In a budget wish list to George Osborne, business advisors Grant Thornton called for an export tax credit to encourage companies to target fast-growth international markets outside of the European Union.
But extra incentives are also needed to spark investment into plant and machinery to keep the economic recovery on track, according to professional services firm KPMG, which surveyed 161 medium-sized businesses ahead of the budget.
Richard Proctor, tax partner at Grant Thornton, Norwich, said: “If UK businesses are going to become less reliant on the EU as an export market and capitalise on the emerging BRIC and MINT economies, legislation and regulation need to be addressed. We’d like to see an export tax credit introduced together with the mentoring of businesses looking to export into new markets.”
He added: “As the economy starts to motor and the labour market becomes more competitive, finding, retaining and growing talent becomes increasingly important. To help businesses with this challenge we recommend the Chancellor provides an NIC exemption for employers and employees for the duration of an apprenticeship to further encourage businesses to invest in equipping people with the right skills for today’s market.”

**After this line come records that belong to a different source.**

First-principles data

Crystal & Space group & Method & Result \\
\hline
Bi2Ir2O7 & Fd-3m & DFT (r2SCAN) & plasmonic figure of merit −ε′/ε″ at 633 nm 0.00; difference in reflectivity between polarization directions at a wavelength of 633 nm 0 points; average interband ε_2 from 800 to 2500 nm 7.6; mean absorption cross section per unit volume of a small sphere in water at wavelengths from 700 to 1350 nm 17.56 μm² per μm³; mean absorption cross section per unit volume of a small sphere in water at wavelengths from 400 to 700 nm 5.7 μm² per μm³ \\
tetragonal Mo1 Te4 Ti4 & #87 & r2SCAN+rVV10 & plasmonic figure of merit −ε′/ε″ at 633 nm 0.00; reflectivity at 633 nm 47 %; average interband ε_2 from 800 to 2500 nm 18.2; mean absorption cross section per unit volume of a small sphere in water at wavelengths from 700 to 1350 nm 4.2 μm² per μm³; mean absorption cross section per unit volume of a small sphere in water at wavelengths from 400 to 700 nm 14.4 μm² per μm³ \\
trigonal Fe3 Si2 V1 & #164 & DFT (r2SCAN) & plasmonic figure of merit −ε′/ε″ at 633 nm 0.00; reflectivity at 633 nm 55 % \\
cubic Ca5 Ir6 O18 & #204 & DFT (r2SCAN) & plasmonic figure of merit −ε′/ε″ at 633 nm 0.00; reflectivity at 633 nm 20 %; average interband ε_2 from 800 to 2500 nm 8.3; mean absorption cross section per unit volume of a small sphere in water at wavelengths from 700 to 1350 nm 8.1 μm² per μm³; mean absorption cross section per unit volume of a small sphere in water at wavelengths from 400 to 700 nm 9.5 μm² per μm³ \\
Ru2CrSn & Fm-3m & DFT (r2SCAN) & plasmonic figure of merit −ε′/ε″ at 633 nm 0.00; reflectivity at 633 nm 59 %; a* minus b* in the CIE L*a*b* colour space -1.1 \\
orthorhombic B4 Nb3 & #71 & DFT (r2SCAN) & plasmonic figure of merit −ε′/ε″ at 633 nm 0.00; difference in reflectivity between polarization directions at a wavelength of 633 nm 3 points; average interband ε_2 from 800 to 2500 nm 33.3; mean absorption cross section per unit volume of a small sphere in water at wavelengths from 700 to 1350 nm 5.6 μm² per μm³; mean absorption cross section per unit volume of a small sphere in water at wavelengths from 400 to 700 nm 13.7 μm² per μm³ \\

DFT results

Formula	Space group	System	Method	Remark	Result
Cl2 Cs3 O1 Rb1	Immm	-	DFT-LDA	-	volume 34.6 Å³ per atom
Nb1 Si1	P6₃/mmc	-	DFT-LDA	doubtful: it includes the strain energy of another functional's geometry	energy relative to the Cmmm structure -14.10 meV/atom
Br6 Li2 Sn1	P3̄1m	-	MACE-MPA-0+D3(BJ) (machine-learned potential)	-	elastic constant C44 4.19 GPa; Poisson's ratio (Hill average) 0.265
Pt5 S3 Se6 Te1	P3m1	ε_biax = +2.25% in the (0001) plane	v2-sregTM	-	calculated band gap 0.00 eV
{"compound": "amorphous indium gallium zinc oxide with an atomic ratio of In:Ga:Zn = 1:3:2", "system": "O atom (bonded to 2 Ga and 1 Zn at 1.85 to 1.98 Å), defect-free, melt-quenched sample 3", "method": "DFT (r2SCAN)", "remark": "such values missed their lab check; a learned potential made the glass", "C_Q (e²qQ/h) of ¹⁷O [MHz]": 4.96, "quadrupolar asymmetry parameter ηQ": 0.57}
{"compound": "uncovered (110) face of tungsten", "system": "F atom (in F5W; bonded to W) of the adsorbed product of the step WF6 → WF5* + F*, surface concentration Γ = 0.88 nm⁻²", "method": "RPBE ΔSCF on r2SCAN+rVV10 geometries", "remark": "not checked against measurements; the product may have lower forms", "F 1s core-electron binding energy shift (ΔCEBE) relative to F bound to W in an isolated WF6 molecule once the adsorbate-free substrate's work function is added [eV]": -5.30}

PBE predicts that the (010) surface of M'-yttrium tantalate (space group P2/c) (16.3-Å-thick slab) (remark: doubtful: it includes the strain energy of another functional's geometry) has a γ_surf of 0.6 J/m2.
PBE predicts that the (0001) surface of Li2MnO2 (space group P-3m1) (15.7 Å film) has a CBM depth below vacuum of 1.3 eV.
PBE predicts that a neutral nitrogen vacancy (site 1 of 4) in GeSi2N4 (space group Cc) (supercell size: 28 atoms) has a mean outward NN displacement Δr around the defect of -0.060 Å and a greatest distance moved by any host atom of 0.283 Å.
HSE06 predicts that a (010) film of Y3Sc2InN6 (about 7 Å thick ({110} on the underlying tetragonal axes)) has a calculated energy band gap of 1.9 eV.
r2SCAN predicts that neutral lithium in an interstitial position in Ga2Sc2SiO8 (space group C2/m) (supercell size: 39 atoms) (remark: doubtful) has a cell spin magnetic moment of 0.346 Bohr magnetons and a highest spin moment of any atom of 0.047 Bohr magnetons.
LDA gives the (10-10) surface of 4H-silicon carbide (space group P63mc) (film thickness: 5.3 Å, termination: H) a valence band maximum below the vacuum level of 5.2 eV.
PBE predicts that TiCoSi (space group Pnma) has an average DOS within approximately ±0.4 eV of the Fermi level of 0.758 states/eV per atom.
PBE predicts that NiAl2 (space group C2/c) has a mean Al–neighbor distance (12 nearest neighbors) of 2.679 Å and a mean Ni–neighbor distance (12 nearest neighbors) of 2.673 Å.
PBE predicts that the (11-20) surface of AgCuAl3 (space group P3m1) (8.4 Å film) has an average DOS within approximately ±0.2 eV of the Fermi level of 0.336 states/eV per atom.
PET-OMat-S+D3(BJ) (machine-learned potential) gives ordered In0.4Ga0.2Al0.4N (space group Cm) a v_L (polycrystal) of 7.033 km s⁻¹, a transverse sound velocity v_t of the polycrystalline aggregate of 3.960 km s⁻¹ and a Debye temperature Θ_D from the average sound velocity of 564.8 K.
r2SCAN+D3(BJ) gives a substitutional bromine impurity at the tellurium site (site 2 of 3) in ordered PtTe1.75S0.25 (space group P3) (substitution level 1/21) a lattice constant a of 7.942 Å, a cell parameter along the c axis of 5.311 Å, a doped-site bond distance d_avg, averaged over the 3 nearest neighbours of 2.747 Å and a volume change per atom of 0.182 %.
HSE06 predicts that a sheet of MoSeTe has a calculated energy band gap of 1.9 eV.
PBE predicts that WNbSe3Te (space group P3m1) (remark: doubtful: it includes the strain energy of another functional's geometry) has a formation enthalpy of -0.6 eV atom⁻¹.
r2SCAN predicts that the (110) surface of orthorhombic tridymite (silica) (space group C2221) (13.2-Å-thick slab) has a calculated E_g (direct) of 2.108 eV. As measured, bulk SiO2 (P42/mnm) has an optical gap of 8.75 eV (single crystal, 290 K, optical absorption threshold).
r2SCAN gives Br substituting for O in MnIn2O4 (space group I41/amd) (1 in 16) a lattice constant a of 6.492 Å, a cell parameter along the c axis of 9.180 Å, a doped-site bond distance d_avg, averaged over the 4 nearest neighbours of 2.697 Å and a volume change per atom of 5.053 %.
PBEsol+D3 gives a sheet of BiSb3S3Te3 (space group Cm) (1-layer) (remark: doubtful) a valence band maximum below the vacuum level of 5.2 eV.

We ran DFT-PBEsol on Sr2IrPtN2 (space group Pmmm) (remark: without LO-TO splitting) and found that its highest-frequency Γ mode without LO–TO splitting is 858 cm⁻¹. When Ba2IrO4 (space group I4/mmm, tetragonal) (biaxially strained by +1% in the (110) plane, cell otherwise fixed) is calculated with DFT-PBEsol (remark: without LO-TO splitting), the highest-frequency Γ mode without LO–TO splitting is 570 cm⁻¹.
GaAs (110) grown on SrMg₂N₂ (0001) / r2SCAN+rVV10 / ideal work of separation 0.639 J/m² / shortest film–substrate distance 1.90 Å / interface dipole potential step ΔV 1.07 eV
LaS (100) grown on CuAl₂ (110), fit 2 / r2SCAN+rVV10 / ideal work of separation 1.64 J/m² / shortest film–substrate distance 2.47 Å / Φ(LaS) − Φ(CuAl₂) -2.44 eV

Task: estimate the HSE06 result for NbOF3 (Cmcm).
Answer: computed least direct gap 4.04 eV and computed band gap with spin-orbit coupling 4.03 eV

Q: What does HSE06 give for KAlH₂ (Cmcm)?
A: The computed least direct gap is 1.77 eV and the computed band gap with spin-orbit coupling is 1.77 eV.

Q: What does r²SCAN give for CsIn3 (I-4m2)?
A: The computed least direct gap is 0.32 eV.

Task: estimate the HSE06 result for SrCaSn(PO4)2 (P21/m).
Answer: computed least direct gap 5.60 eV, computed band gap with spin-orbit coupling 5.58 eV and computed least direct gap with spin-orbit coupling 5.58 eV

Task: estimate the HSE06 result for C₁₂H₂₁ClN₂O (P1̄).
Answer: computed least direct gap 5.08 eV and computed band gap with spin-orbit coupling 5.06 eV

Task: estimate the HSE06 result for CeGe₂O₆ (C2/c).
Answer: computed least direct gap 3.98 eV and computed band gap with spin-orbit coupling 3.87 eV

Task: estimate the HSE06 result for Li₇O₂Cl₃ (I4/mmm).
Answer: computed least direct gap 6.86 eV and computed band gap with spin-orbit coupling 6.57 eV

Task: estimate the HSE06 result for alpha-zirconium oxyphosphate.
Answer: computed least direct gap 6.23 eV and computed band gap with spin-orbit coupling 6.05 eV

Task: estimate the HSE06 result for BaYAuSe₂S (Cmcm).
Answer: computed least direct gap 2.35 eV, computed band gap with spin-orbit coupling 1.93 eV and computed least direct gap with spin-orbit coupling 2.31 eV

Task: estimate the HSE06 result for C4H2Cl2N4O2 (C2/c).
Answer: computed least direct gap 3.57 eV and computed band gap with spin-orbit coupling 3.50 eV

Q: What does HSE06 give for orthorhombic yttrium orthoaluminate?
A: The computed least direct gap is 7.36 eV and the computed band gap with spin-orbit coupling is 7.34 eV.

Q: What does HSE06 give for In₂CrF₆ (P1̄)?
A: The computed least direct gap is 2.68 eV.

Q: What does r2SCAN+U+rVV10 give for Na₂Ni(C₅O₅)₂·6H₂O (P1̄)?
A: The computed least direct gap is 2.08 eV.

Q: What does HSE06 give for EuLu2Te4 (P2/m)?
A: The computed least direct gap is 0.82 eV.

Q: What does HSE06 give for C₇H₁₄N₄O₃ (P1̄)?
A: The computed least direct gap is 4.36 eV and the computed band gap with spin-orbit coupling is 4.34 eV.

Q: What does HSE06 give for Rb₃CdCr₂Cl₉ (P3̄m1)?
A: The computed least direct gap is 1.46 eV.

Calculated properties

Al3Cu4 [R-3] by r²SCAN => magnetic moment per atom 0.00 μB per atom
ScAl2Si2 [P-3m1] by r²SCAN => magnetic moment per atom 0.00 μB per atom
Nb3Bi2Rb2CsO12 [R-3m] by r²SCAN => magnetic moment per atom 0.00 μB per atom
AuGd15Ca8O32 [C2/m] by r²SCAN (remark: the magnetic order is undecided) => magnetic moment per atom 0.12 μB per atom
Ti2Zr2Al2Se4S7 [P-3m1] by vdW-DF3-opt2 => magnetic moment per atom 0.00 μB per atom
Sc2Ca2O5 [Cmcm] by r2SCAN+rVV10 => magnetic moment per atom 0.00 μB per atom
LiAuGa2O4 [P-3m1] by r²SCAN => magnetic moment per atom 0.00 μB per atom
Cu4CaO5 [Pmmn] by r2SCAN+U+rVV10 => magnetic moment per atom 0.00 μB per atom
{"formula": "NbWO₄", "sg": "I4̄m2", "xc": "PBE", "formation energy [eV per atom]": -2.16}
{"formula": "Na₃TaNb₂O₉", "sg": "Amm2", "xc": "PBE", "formation energy [eV per atom]": -2.57}
{"formula": "CsInTe₃", "sg": "P2₁/c", "xc": "PBEsol", "formation energy [eV per atom]": -0.53}
{"formula": "ordered Hg₀.₅Zn₀.₅S", "sg": "P3m1", "xc": "PBEsol", "formation energy [eV per atom]": -0.46}
{"formula": "Mg2SnGeO6", "sg": "Cm", "xc": "MACE-MPA-0 (machine-learned potential)", "formation energy [eV per atom]": -2.13}
{"formula": "3R-MoTe₂", "sg": "R3m", "case": "2D slab, 1-layer-thick film", "xc": "rSCAN", "remark": "doubtful: it includes the strain energy of another functional's geometry", "formation energy [eV per atom]": -0.29}
{"formula": "AlInGaTe₂S₂", "sg": "Pm", "xc": "r2SCAN", "remark": "doubtful: it includes the strain energy of another functional's geometry", "formation energy [eV per atom]": -0.50}
{"formula": "Nb₂MoN₃", "sg": "Cmcm", "xc": "LDA", "formation energy [eV per atom]": -1.21}
{"formula": "CaTlScN2", "sg": "R3m", "xc": "PBEsol", "formation energy [eV per atom]": -0.92}
{"formula": "TaVC₂", "sg": "P4/mmm", "xc": "r2SCAN", "formation energy [eV per atom]": -0.62}
{"formula": "BiSb3Te6", "case": "sheet", "xc": "PET-OMAD-S (machine-learned potential)", "formation energy [eV per atom]": -0.12}
{"formula": "W₃S₄Se₂", "sg": "Cm", "case": "2D slab, 1-layer-thick film", "xc": "PBE+D3(BJ)", "formation energy [eV per atom]": -0.72}
{"formula": "ordered In₀.₅Ga₁.₅O₃", "sg": "Cm", "xc": "PBE", "remark": "doubtful: it includes the strain energy of another functional's geometry", "formation energy [eV per atom]": -1.71}
{"formula": "ordered PbZr₀.₅Hf₀.₂₅Ti₀.₂₅O₃", "sg": "Amm2", "xc": "PBEsol", "formation energy [eV per atom]": -2.49}
{"formula": "LaBi₂Pb", "sg": "P4/mmm", "xc": "MACE-MPA-0 (machine-learned potential)", "formation energy [eV per atom]": -0.55}
{"formula": "WMoS4", "sg": "Pmma", "xc": "rev-vdW-DF2", "formation energy [eV per atom]": -1.08}
{"formula": "ZrTiSe4", "sg": "Cmmm", "xc": "PBE", "remark": "doubtful: it includes the strain energy of another functional's geometry", "formation energy [eV per atom]": -1.06}
{"formula": "ordered In₀.₅Ga₀.₅AlO₃", "sg": "R3", "xc": "PBEsol", "formation energy [eV per atom]": -2.43}
{"formula": "Ti₃MoCN", "sg": "Imm2", "xc": "PBE+rVV10L", "remark": "doubtful: it includes the strain energy of another functional's geometry", "formation energy [eV per atom]": -0.84}
{"formula": "Mg2Cd2Se3S", "sg": "Cm", "xc": "PET-OMAD-S (machine-learned potential)", "formation energy [eV per atom]": -0.91}
{"formula": "NaLi₅MnCl₈", "sg": "Immm", "xc": "MACE-MPA-0 (machine-learned potential)", "formation energy [eV per atom]": -1.77}
{"formula": "ordered Sn₀.₂₅Si₀.₇₅", "sg": "C2/m", "xc": "PBEsol", "formation energy [eV per atom]": 0.09}
{"formula": "anti-CdI2-type Ti₂O", "xc": "LDA", "remark": "doubtful: it includes the strain energy of another functional's geometry", "formation energy [eV per atom]": -2.08}
{"formula": "tetragonal perovskite SrSnO₃", "xc": "MACE-MPA-0 (machine-learned potential)", "formation energy [eV per atom]": -2.38}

Ba2CaH6 (P-62m) (element: H, temperature: 600, vacancies: 2) was studied in PET-MAD, by classical dynamics, where its log₁₀ of the hydrogen self-diffusion coefficient (or its upper limit) from molecular dynamics with a universal machine-learning potential at 600 K with 2% of H sites vacant equals -5.83 cm²/s, its log10 partial ionic conductivity of hydrogen at 600 K with 2% of H sites unoccupied (MD with a universal ML force field, value or upper bound) equals -0.64 S/cm and its H diffusion activation energy Ea (2% of H sites vacant, MD with a universal MLIP) equals 0.40 eV. BaMgH4 (Cmcm) (element: H, temperature: 600, vacancies: 2) was studied in PET-MAD, by classical dynamics, where its log₁₀ of the hydrogen self-diffusion coefficient (or its upper limit) from molecular dynamics with a universal machine-learning potential at 600 K with 2% of H sites vacant equals -6.31 cm²/s and its log10 partial ionic conductivity of hydrogen at 600 K with 2% of H sites unoccupied (MD with a universal ML force field, value or upper bound) equals -1.04 S/cm.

compound  symmetry  case  theory  remark  maximum S²σ/τ at room temperature [×10¹⁰ W/(m K² s)]  maximum S²σ/τ at 600 K [×10¹⁰ W/(m K² s)]  maximum S²σ/τ at 900 K [×10¹⁰ W/(m K² s)]
ordered inverse spinel Zn₂SnO₄  P4₁22  conduction electrons  r2SCAN + spin-orbit coupling  -  2.0  5.6  10
Cd₂OS  I4̄2d  hole transport  r2SCAN + spin-orbit coupling  The undoped crystal's own electrons and holes change the coefficient by 10 μV/K or more up to 10¹⁸ per cm³ at 600 K and up to 10¹⁹ at 900 K, and the second set's often at heavier doping and lower temperature too. Those values, of which some even have their sign reversed, hang on the gap, and on giving electrons and holes the same relaxation time. r2SCAN usually makes a gap too narrow. HSE06 gives these bands a gap of 1.33 eV  13  36  55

Stuart Wilkinson, head of tax for KPMG, East Anglia, said: “Although businesses are regaining their confidence as the economy grows, our research shows that they would like further encouragement to invest in plant and machinery to support future growth. Business is also acutely aware that if people feel that they have more money in their pockets, this will help to keep economic growth on track
”For many businesses outside London, there is also a need for an increase in investment of the physical infrastructure which allows the UK’s middle market to get on and do business. Long-term under investment of public and private money in hard infrastructure, such as roads and railways, is now proving to be a barrier to growth that needs to be addressed if our regional business communities are to fully play their part in economic growth.”
Elsewhere, Matthew Peek, corporate director of Barclays Corporate Banking East Anglia, said over two-fifths (43%) of businesses feel positive about the economy, which is 20 per cent higher than the same point last year.
“I believe that this budget is an opportunity to think positively about how to create the right conditions for long term, sustainable success for the UK focusing on key areas as detailed below,” he said.
“The government should consider ways of creating a world class ecosystem for entrepreneurialism. Fundamentally, we believe that high growth potential start-ups require significantly enhanced access to non-bank risk finance. The UK business finance market relies on 80 per cent of its finance via traditional lending, while in the US, this stands at only 20 per cent with 80 per cent derived from non-bank sources.”